(E)pistle: St. Francis and The Sow
I’ve been thinking a lot about St Francis this week. Tuesday was his feast day. I’ve watched a blessing of the animals’ service and I have heard some good sermons about Francis’ commitment to the environment, and his solidarity with the poor. But there is another aspect of Francis’ teaching, one which was brought up in a conversation with one of our students– Francis’ ability to transform our self images, often full of guilt, inferiority, and self-loathing, into something beautiful and holy. Francis was able to see the presence of God in every living creature no matter how despised and discredited. In fact his ministry began the day when, confronted with a leper (the lowest of the low in his society), he jumped off his horse and embraced the man.
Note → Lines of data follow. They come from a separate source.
At a charge of +4 the defect can capture a hole from the valence-band top, which frees 2.21 eV. Its luminescence isn't settled, since with the atoms held the charge of +5 came out below its relaxed state, so these numbers are only for information. The relaxation is −0.17 eV within the cell, and 0.57 eV with the correction for its size, which would put the emission's peak at 1.64 eV. This capture is at the level (+5/+4), 2.21 eV above the valence-band top and 2.18 eV below the conduction-band bottom. That isn't among the levels above, since the state at a charge of +5 misses being stable by 0.22 eV where it comes nearest. In that state, with one unpaired electron and 52% of the atoms' spin on one W, it has 5 O at 1.85 to 2.02 Å, and one O atom has moved 1.2 Å towards it.", "At a charge of +6, +4, +2, 0 and −2 at least one starting structure didn't settle, or rearranged the whole cell, and is left out. Where W has a partly filled d or f shell, its levels are less sure, since its starting structures and spins come from semilocal functionals, and a hybrid too can misplace such a shell. At a charge of +6 the correction for the cell's size is 0.1 eV. It takes the charge as a point, and hasn't been tested here at so high a charge, so what rests on that state is less sure than usual.", "The charges +3 and +2 are stable by 0.11 eV at most, which is within this method's error, so they may not all be stable."]}, "run_times": ["HSE06 single point, with a search for lower states, in our DFT code, 2 runs (60 to 61 atoms): 232 to 745 s each on 8 vCPUs (AMD EPYC, Intel Xeon).", "HSE06 relaxation, with a search for lower states, in our DFT code, 20 runs (60 to 61 atoms): 218 to 5,554 s each on 8 vCPUs (AMD EPYC, Intel Xeon).", "HSE06 band edges of the host in our DFT code (10 atoms): 26 s on 16 vCPUs (AMD EPYC).", "DD-RSH-CAM single point, with a search for lower states, in our DFT code, 2 runs (60 to 61 atoms): 562 to 1,245 s each on 8 vCPUs (AMD EPYC, Intel Xeon).", "DD-RSH-CAM relaxation, with a search for lower states, in our DFT code, 16 runs (60 to 61 atoms): 348 to 4,239 s each on 8 vCPUs (AMD EPYC, Intel Xeon).", "DD-RSH-CAM band edges of the host in our DFT code (10 atoms): 46 s on 16 vCPUs (AMD EPYC).", "HSE06 single point of a reference in our DFT code (1 atoms): 19 s on 8 vCPUs (AMD EPYC).", "r²SCAN single point, with a search for lower states, in our DFT code, 9 runs (60 to 61 atoms): 42 to 329 s each on 8 vCPUs (AMD EPYC, Intel Xeon).", "r²SCAN single point of a reference in our DFT code (1 atoms): 4 s on 8 vCPUs (AMD EPYC).", "G₀W₀ of the host in our DFT code (10 atoms): 34 s on 16 vCPUs (Intel Xeon).", "G₀W₀ of a doped supercell in our DFT code, 3 runs (61 atoms): 117 to 662 s each on 16 vCPUs (Intel Xeon)."]}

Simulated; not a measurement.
{"formula": "CaV2O6", "space_group": "C2/m", "property": "point defect", "of": {"defect": "Cl on O's site", "site": ["O", "4i", 0.0902, 0, 0.7284]}, "method": {"name": "r²SCAN supercell at one k-point, searched from several starting structures in PBEsol, corrected for its size, and set against HSE06's band edges", "program": "VASP 6.6.1, with our DFT code for the band edges and the permittivity, and pydefect 0.10.1 for the correction", "known_error": "Twenty donors' levels were 0.15 eV from measured ones on average, but the seven deeper than 0.1 eV were 0.4 off and the worst 1.4; formation energies were 0.5 eV off for Schottky and Frenkel pairs, nearly all in halides, and a like calculation of neutral oxygen vacancies was 0.8 eV off."}, "notes": ["Charges from +1 to −1 were calculated, in a supercell of 54 atoms whose images lie 9.5 Å apart. There, at one mean-value k-point, away from Γ, VASP relaxed nine defect structures with PBEsol, and then, with r²SCAN, the best at each charge that the defect held. A relaxation stops, often at its first step in the second functional, once it is predicted to gain under 4 meV more in the first or 8 meV in the second, and that gain is counted. One that runs out of steps may have up to 50 meV left. The size correction (after Kumagai and Oba) uses a static permittivity of 7.4 to 17.5 by axis. Of three sites it is on the one that is lowest at a charge of +1, by 0.28 and 1.67 eV in PBEsol. Its other charges were started only there, and on another site its levels may differ.", "The remaining notes are on the crystal's structure and ground state.", "In our tests on thirteen oxides of pentavalent V, the gap in r²SCAN was from 13% narrower than the measured one to 30% wider, and more often wider."], "caution": "Some of these results are doubtful; see the notes after them.", "structure": {"cell": {"a": 10.114, "b": 3.636, "c": 7.131, "beta": 103.5}, "sites": [["Ca", "2a", 0, 0, 0], ["V", "4i", 0.2362, 0, 0.6712], ["O", "4i", 0.0902, 0, 0.7284], ["O", "4i", 0.246, 0, 0.3964], ["O", "4i", 0.3601, 0, 0.874]], "relaxed_in": "r²SCAN", "starting_structure": "a calculated one from the Materials Project"}, "values": {"host_band_gap_eV": 4.51, "stable_charges": [1, 0, -1], "transition_levels": [{"charges": "+1/0", "above_valence_band_eV": 2.59, "below_conduction_band_eV": 1.92}, {"charges": "0/-1", "above_valence_band_eV": 4.39, "below_conduction_band_eV": 0.12}], "formation_energy_with_fermi_level_at_valence_band_top_eV": {"+1": -1.73, "0": 0.86, "-1": 5.25}, "formation_energy_with_fermi_level_in_mid_gap_eV": 0.52, "growth_for_these_energies": {"favours_the_defect": "most", "chemical_potentials_from_elements_at_0_K_eV": {"Cl": -1.2, "O": -1.69}, "in_equilibrium_with": ["Cl₂ gas at 1000 K and 1 bar", "solid Ca₂V₂O₇ from the Materials Project", "solid V₆O₁₃ from the Materials Project"]}, "unpaired_electrons": {"+1": 0, "0": 1, "-1": 0}, "capture_of_a_carrier": {"charge_before": 0, "captures": "hole", "zero_phonon_line_eV": 2.59, "relaxation_energy_eV": 0.73, "mean_phonon_energy_meV": 85, "huang_rhys_factor": 8.6, "classical_barrier_to_nonradiative_capture_eV": 1.19, "emission_peak_if_radiative_eV": 1.86, "emission_width_at_300_K_eV": 0.61}}, "ground_state": {"method": "r²SCAN", "program": "our DFT code", "energy_above_hull_meV_per_atom": 0, "magnetic_order": "none"}, "notes_on_the_results": {"notes": ["Aligned by the mean electrostatic potential, HSE06's valence-band top lies 0.72 eV below r²SCAN's, and its conduction-band bottom 0.63 eV above r²SCAN's, whose gap is 3.16 eV with the supercell's settings. Unless it is said below, a deep level stays put while those edges move, so its depth changes by that edge's shift.", "At a charge of +1, it has 1 V at 2.15 Å and 1 Ca at 2.77 Å, where O had 1 V at 1.62 Å and 1 Ca at 2.33 Å, and lies 0.4 Å off the site. At a charge of 0, with one unpaired electron and 82% of the atoms' spin on one V, it has 1 V at 2.24 Å and 1 Ca at 2.70 Å, where O had 1 V at 1.62 Å and 1 Ca at 2.33 Å, and lies 0.4 Å off the site. At a charge of −1, it has 1 V at 2.24 Å and 1 Ca at 2.71 Å, where O had 1 V at 1.62 Å and 1 Ca at 2.33 Å, and lies 0.4 Å off the site.", "At a charge of 0 the defect can capture a hole from the valence-band top, which frees 2.59 eV. The atoms then move, by 1.4 amu^½ Å in mass-weighted distance, and give 0.73 eV to phonons, so the emission peaks at 1.86 eV. Of that relaxation, 0.34 eV is the correction for the cell's size, mostly for the ions' polarisation beyond it. The motion and its forces are only those within the cell. By the forces that set off that motion, the phonons' mean energy is 85 meV, and so the Huang–Rhys factor is 8.6. That makes the band 0.58 eV wide at half its height in the cold, and 0.61 eV at 300 K. The two states' parabolas cross 1.2 eV up, which is the classical barrier to capture without light. Any error in HSE06's gap passes into these energies. Stiff modes rule the phonons' mean energy, so the Huang–Rhys factor is a lower bound. The hole is taken from its band's edge, though by this method it first traps itself in this crystal, by 0.50 eV, which would lower the zero-phonon line by as much. In our tests in GaN, this method's emission peaks were 0.15 to 0.9 eV too low.", "Cl₂ and O₂ are taken as no richer than at 1000 K and 1 bar, and all else is at 0 K. With the Fermi level less than 1.73 eV above the valence-band top its energy is below zero, so it would form until it had pushed the Fermi level back.", "The level (0/−1) lies inside r²SCAN's own conduction band, and would leave the gap if it moved with that edge to HSE06's. By this method, the last electron at a charge of −1 is bound hardly more deeply, if at all, than one that traps itself in the perfect crystal, which gains 0.58 eV with its self-interaction avoided. So it may belong or pass to the host, and that charge may not be stable. Only the nearest neighbours are listed, so longer bonds may be left out. In such a compound of V, HSE06's gap may be too wide as well as too narrow, and the levels' depths err with it. The edges' error also passes into the formation energies of charged states, and of those with a shallow or localised carrier.", "The remaining notes are on the crystal's structure and ground state.", "Only estimates put some other structures of this formula higher, so one may still be lower. They rest partly on stored DFT results in our DFT code's r²SCAN and our DFT code's r²SCAN+rVV10, shifted by a fit to the scale of our DFT code's r²SCAN, and partly on a structure that a learned potential relaxed, and DFT didn't."]}, "run_times": {"this_property": ["Our DFT code, r²SCAN single point (9 atoms, 100 k-points): 4 s on 4 vCPUs (AMD EPYC 9R45).", "Our DFT code, HSE06 single point with band energies (9 atoms, 50 k-points, bands at 4 k-points): 35 s on 16 vCPUs (AMD EPYC).", "Our DFT code, r²SCAN single point with band energies (9 atoms, 162 k-points, bands at 4 k-points): 9 s on 4 vCPUs (AMD EPYC).", "Our DFT code, r²SCAN DFPT Γ-point phonons, permittivity and Born charges with their ground state (9 atoms, 100 k-points, 100-point k-mesh for the density and further k-points of its own for the field's response): 62 s on 4 vCPUs (Intel Xeon Platinum 8488C).", "pydefect, finite-size charge corrections, 11 runs: 2 to 4 s each on 4 vCPUs (AMD EPYC), summing to 30 s.", "Its runs, timed or not, include those on the perfect crystal, and any on an element, but not those behind its hull of competing phases."]}}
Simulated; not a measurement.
{"formula": "Ag6ZrF12", "space_group": "R-3", "property": "magnetic moments under pressure", "method": {"name": "r²SCAN, from cells of slightly less and more volume with the shape and atoms relaxed, at 0 K", "program": "dft", "known_error": "In our tests of r²SCAN on three strongly magnetic metals, the net moment's fall with pressure was within 12% of the measured one in two of them, but three times too small in YFe₂, and in 29 crystals whose d ln m/d ln V was 1 or more, another meta-GGA found no magnetic order in half, and typically differed by a factor of two in the rest."}, "notes": ["The remaining notes are on the crystal's structure and ground state.", "Without a U, r²SCAN can turn an insulating oxide or halide with moments into a metal.", "r²SCAN can give a metal moments that are too large, or that the real one lacks, and can choose the wrong order."], "values": {"log_moment_slope_with_log_volume": 0.03, "hydrostatic_bulk_modulus_GPa": 59.9}, "structure": {"cell": {"a": 10.207, "c": 9.678}, "sites": [["Ag", "18f", 0.037, 0.246, 0.6445], ["Zr", "3a", 0, 0, 0], ["F", "18f", 0.0168, 0.2308, 0.3969], ["F", "18f", 0.0473, 0.182, 0.8832]], "relaxed_in": "r²SCAN", "starting_structure": "a calculated one from the Alexandria database"}, "ground_state": {"method": "r²SCAN", "program": "dft", "energy_above_hull_meV_per_atom": 31, "magnetic_order": "ferromagnetic"}, "notes_on_the_results": {"notes": ["With 2% less and more volume (steps of 0.02 in ln V), and the shape and atoms relaxed, in the same magnetic order, the pressure changes by +1.28 and −1.12 GPa, which is a bulk modulus of 59.9 GPa. Each 1% of volume changes a by 0.41% and c by 0.18%.", "The integral of the spin density's size, which is 0.11 μB per atom, changes by −0.05% when squeezed and by +0.08% when stretched, so d ln m/d ln V is 0.03. The net moment doesn't change.", "The remaining notes are on the crystal's structure and ground state.", "The ground state's Fermi level lies about 0.3 eV below a gap of about 1.7 eV, with 2 holes between them for every 19 atoms."]}, "run_times": {"this_property": ["r²SCAN relaxation in a fixed cell, 7 runs (19 atoms, 320 k-points, spin-polarised): from 26 s (1 step) to 72 s (5 steps) on 16 vCPUs (AMD EPYC), summing to 5.9 min."]}}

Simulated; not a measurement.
{"formula": "SrCo2P2", "space_group": "I4/mmm", "property": "surface energy and work function", "of": {"face": "(1 0 1)", "termination": "P, with Co at 0.35 Å beneath it as cut"}, "method": {"name": "r²SCAN on a slab", "program": "dft", "known_error": "In our r²SCAN tests on four faces of Fe and Ni, work functions were 0.25 to 1.0 eV too low, and Fe's mean surface energy matched measurement; other magnets' are untested."}, "notes": ["Those differ slightly, which adds to the error of any difference between the runs, and can by itself fail a check.", "The slab was started in the crystal's magnetic order, and no other was tried at the face.", "The surface stress is rough: in our test on one face of a metal, it went from 0.8 to 1.9 N/m with the mesh and the thickness.", "The moments are sizes, for each element's outermost atoms, however deep those lie. Each is within a sphere whose radius is about 0.4 of its atom's shortest bond, so a change in that bond at the face changes the value by that alone.", "The cut breaks 17.5 Sr–P (3.21 Å), 8.7 Co–Co (2.68 Å) and 8.7 Co–P (2.19 Å) bonds per nm², for the two new faces together.", "The slab is bare and stoichiometric. A learned potential (PET-OMat) chose its cut and starting positions, from which r²SCAN relaxed it. A reconstruction may have been missed, and no other thickness was tried.", "The remaining notes are on the crystal's structure and ground state.", "r²SCAN can give a metal moments that are too large, or that the real one lacks, and can choose the wrong order."], "caution": "The crystal's structure or ground state is in some doubt; see the notes after the results.", "structure": {"cell": {"a": 3.792, "c": 11.457}, "sites": [["Sr", "2a", 0, 0, 0], ["Co", "4d", 0, 0.5, 0.25], ["P", "4e", 0, 0, 0.3462]], "relaxed_in": "r²SCAN", "starting_structure": "a measured one from the Crystallography Open Database", "slab": {"atoms": 15, "thickness_A": 10.8, "surface_cell": {"a": 3.79, "b": 6.33, "gamma": 107.4}}}, "values": {"surface_energy_J_per_m2": 1.25, "work_function_eV": 4.37, "tensile_surface_stress_averaged_over_directions_N_per_m": 0.7, "outer_atoms_move_out_from_slab_middle_A": {"P": 0.0}, "moment_within_spheres_of_topmost_atoms_μB": {"Co": 1.02}, "their_moment_within_spheres_in_the_crystal_μB": {"Co": 0.57}}, "ground_state": {"method": "r²SCAN", "program": "dft", "energy_above_hull_meV_per_atom": 0, "magnetic_order": "ferromagnetic", "kind_of_order_is_decided_in_this_method": false}, "notes_on_the_results": {"notes": ["Another cut of this face gives 1.31 J/m².", "The remaining notes are on the crystal's structure and ground state.", "The magnetic order is undecided, since the lowest states are too close to rank with confidence."]}, "run_times": {"this_property": ["The learned potential PET-OMat, first guess at the structure, which DFT may not use (5 atoms): 8 s on 4 vCPUs (AMD EPYC).", "The learned potential PET-OMat, screening and relaxations of candidate slabs, 3 runs (at most 96 atoms): from 23 s (1 face) to 70 s (12 faces) on 16 vCPUs (Intel Xeon), summing to 2.0 min.", "r²SCAN relaxation in a fixed cell, 3 runs (spin-polarised, cell with vacuum): from 21 s (20 atoms, 49 k-points, 4 steps) to 65 s (20 atoms, 50 k-points, 6 steps) on 16 vCPUs (AMD EPYC), summing to 2.0 min.", "r²SCAN single point (20 atoms, 121 k-points, spin-polarised, cell with vacuum): 67 s on 16 vCPUs (AMD EPYC).", "r²SCAN single point, 7 runs (spin-polarised): from 35 s (5 atoms, 2,565 k-points) to 2.2 min (30 atoms, 72 k-points, cell with vacuum) on 16 vCPUs (AMD EPYC), summing to 7.6 min.", "r²SCAN relaxation in a fixed cell, with its SCF unconverged (30 atoms, 30 k-points, spin-polarised, cell with vacuum, 1 step): 20 min on 16 vCPUs (AMD EPYC).", "r²SCAN relaxation in a fixed cell (30 atoms, 30 k-points, spin-polarised, cell with vacuum, 6 steps): 34 min on 32 vCPUs (AMD EPYC).", "Together these used 27 vCPU-hours.", "These runs were for 4 cuts of its faces together."]}}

It is all summed up in a poem the student shared with me about a lesser known story of St Francis. We know he preached to the beautiful birds and even to a fierce wolf, but did you know he also laid hands on a filthy sow in her pen?
Saint Francis and the Sow
BY GALWAY KINNELL
The bud
stands for all things,
even for those things that don’t flower,
for everything flowers, from within, of self-blessing;
though sometimes it is necessary
to reteach a thing its loveliness,
to put a hand on its brow
of the flower
and retell it in words and in touch
it is lovely
until it flowers again from within, of self-blessing;
as Saint Francis
put his hand on the creased forehead
of the sow, and told her in words and in touch
blessings of earth on the sow, and the sow
began remembering all down her thick length,
from the earthen snout all the way
through the fodder and slops to the spiritual curl of the
tail,
from the hard spininess spiked out from the spine
down through the great broken heart
to the sheer blue milken dreaminess spurting and
shuddering
from the fourteen teats into the fourteen mouths
sucking and blowing beneath them:
the long, perfect loveliness of sow.
In our ministries, we are often confronted with those who hate themselves, who see themselves as worthless, unloved, damaged, even as garbage. Our job is to prove to them, they are not trash, no matter what the world might say, but in fact they are the beloved sons and daughters of God. Our job is to “reteach them their loveliness.” It’s a tough job and takes a lot of patience and guidance from the Holy Spirit, but the resulting transformation is worth it.